_EXCERPT_
-*-

The correlation shows a very mixed picture globally, with slightly more positive than negative catchments (Figure 10, top row). The most prominent area with a correlation improvemnt cluster is in central North-America. The mixed picture is similar for all three station selections (in the three columns).

The cumulative distributions confirms that v4 provides only marginal improvement over v3 in correlation. For the high correlations v3 seems to be even very slightly better, while v4 is noticeably better for low to medium correlations. For the calibrated stations this the difference is even less, while for the non-calibrated stations v3 actually seems to be better. It seems the up and downs of the simulations could not really be improved very noticeably by the v4 model.

Regarding the actual correlation values, the median changes from 0.748 to 0.759 in v4, with 0.000 as the median of the correlation differences for the all-station case, i.e. no change on average at all. For the calibration stations, the improvement is from 0.817 to 0.816 (so actually even very slight decrease), with -0.002 as the median of the correlation differences, while for the non-calibrated stations it is from 0.672 to 0.629, with -0.006 as the median of the correlation differences. These number also confirm that the correlation aspect of the river discharge simulation in v4 did improve only marginally when measured using all stations, while the calibration station comparison shows no change at all and the non-calibration comparison shows rather some small deterioration.


Figure 10. Correlation error difference maps between GloFAS v4 and v3 simulations (top row) and cumulative distributions of correlation for both v4 and v3 (bottom row). Using all all points (1st column), using only calibration points for both models without larger reservoir or lake influence (2nd column) and non-calibration points for both models without larger reservoir or lake influence (3rd column).

-*-

_WORK ITEM_
According to the excerpt on river discharge correlation in GloFAS v3 and v4, what is the median of the correlation differences for the non-calibrated stations?

_SUPPLIED DATA_
-*-

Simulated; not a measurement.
{"formula": "Ta8Rh", "space_group": "I4/mmm", "property": "plasma frequency and Fermi velocity", "method": {"name": "r²SCAN", "program": "The DFT code and BoltzTraP2 26.3.1", "known_error": "In our tests on 28 metals, its plasma frequencies missed the measured ones by 13% in the median and were mostly too high, most of all in the magnets Fe and FeSn, at 1.7 and 2.6 times the measured."}, "notes": ["BoltzTraP2 interpolated the bands from 2418 irreducible k-points. The sums over the Fermi surface are at 300 K, without spin–orbit coupling. The plasma frequency is Drude's, unscreened. All electrons are taken to have one mean free path λ, which isn't calculated. Correlations that make electrons heavier are left out."], "structure": {"cell": {"a": 9.713, "c": 3.33}, "sites": [["Ta", "8h", 0.335, 0.335, 0], ["Ta", "8i", 0.3322, 0, 0], ["Rh", "2a", 0, 0, 0]], "relaxed_in": "r²SCAN", "starting_structure": "a calculated one from the Alexandria database"}, "values": {"plasma_frequency_eV": 5.07, "rms_fermi_velocity_1e5_m_per_s": 4.61, "resistivity_times_mean_free_path_1e-16_ohm_m2": 9.7, "lowest_plasma_frequency_eV": 4.15, "highest_plasma_frequency_eV": 6.53, "resistivity_times_mean_free_path_along_best_axis_1e-16_ohm_m2": 5.71, "resistivity_times_mean_free_path_along_worst_axis_1e-16_ohm_m2": 14.9}, "ground_state": {"method": "r²SCAN", "program": "dft", "energy_above_hull_meV_per_atom": 2, "magnetic_order": "none"}, "notes_on_the_results": {"notes": ["The plasma frequency is 4.15 eV in the ab plane and 6.53 along c, with a root mean square of 5.07. On their own k-mesh, these sums have 0.81 states per eV and atom at the Fermi level.", "The resistivity times λ is 14.9 × 10⁻¹⁶ Ω m² in the ab plane and 5.71 along c, with a harmonic mean of 9.70."]}, "run_times": {"this_property": ["r²SCAN single point with band energies (9 atoms, 375 k-points, bands at 78 k-points): 18 s on 4 vCPUs (AMD EPYC).", "r²SCAN single point with band energies, 9 runs (9 atoms, 375 k-points): from 11 s (bands at 357 k-points) to 30 s (bands at 1,209 k-points) on 16 vCPUs (AMD EPYC), summing to 2.4 min.", "BoltzTraP2, band interpolation and Boltzmann transport, 5 runs (9 atoms, 9 bands): from 6 s (78 irreducible k-points) to 46 s (2,418 irreducible k-points) on 4 vCPUs (Intel Xeon), summing to 79 s.", "Together these used 45 vCPU-minutes."]}}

-*-

_EXERCISE RESPONSE_
-0.006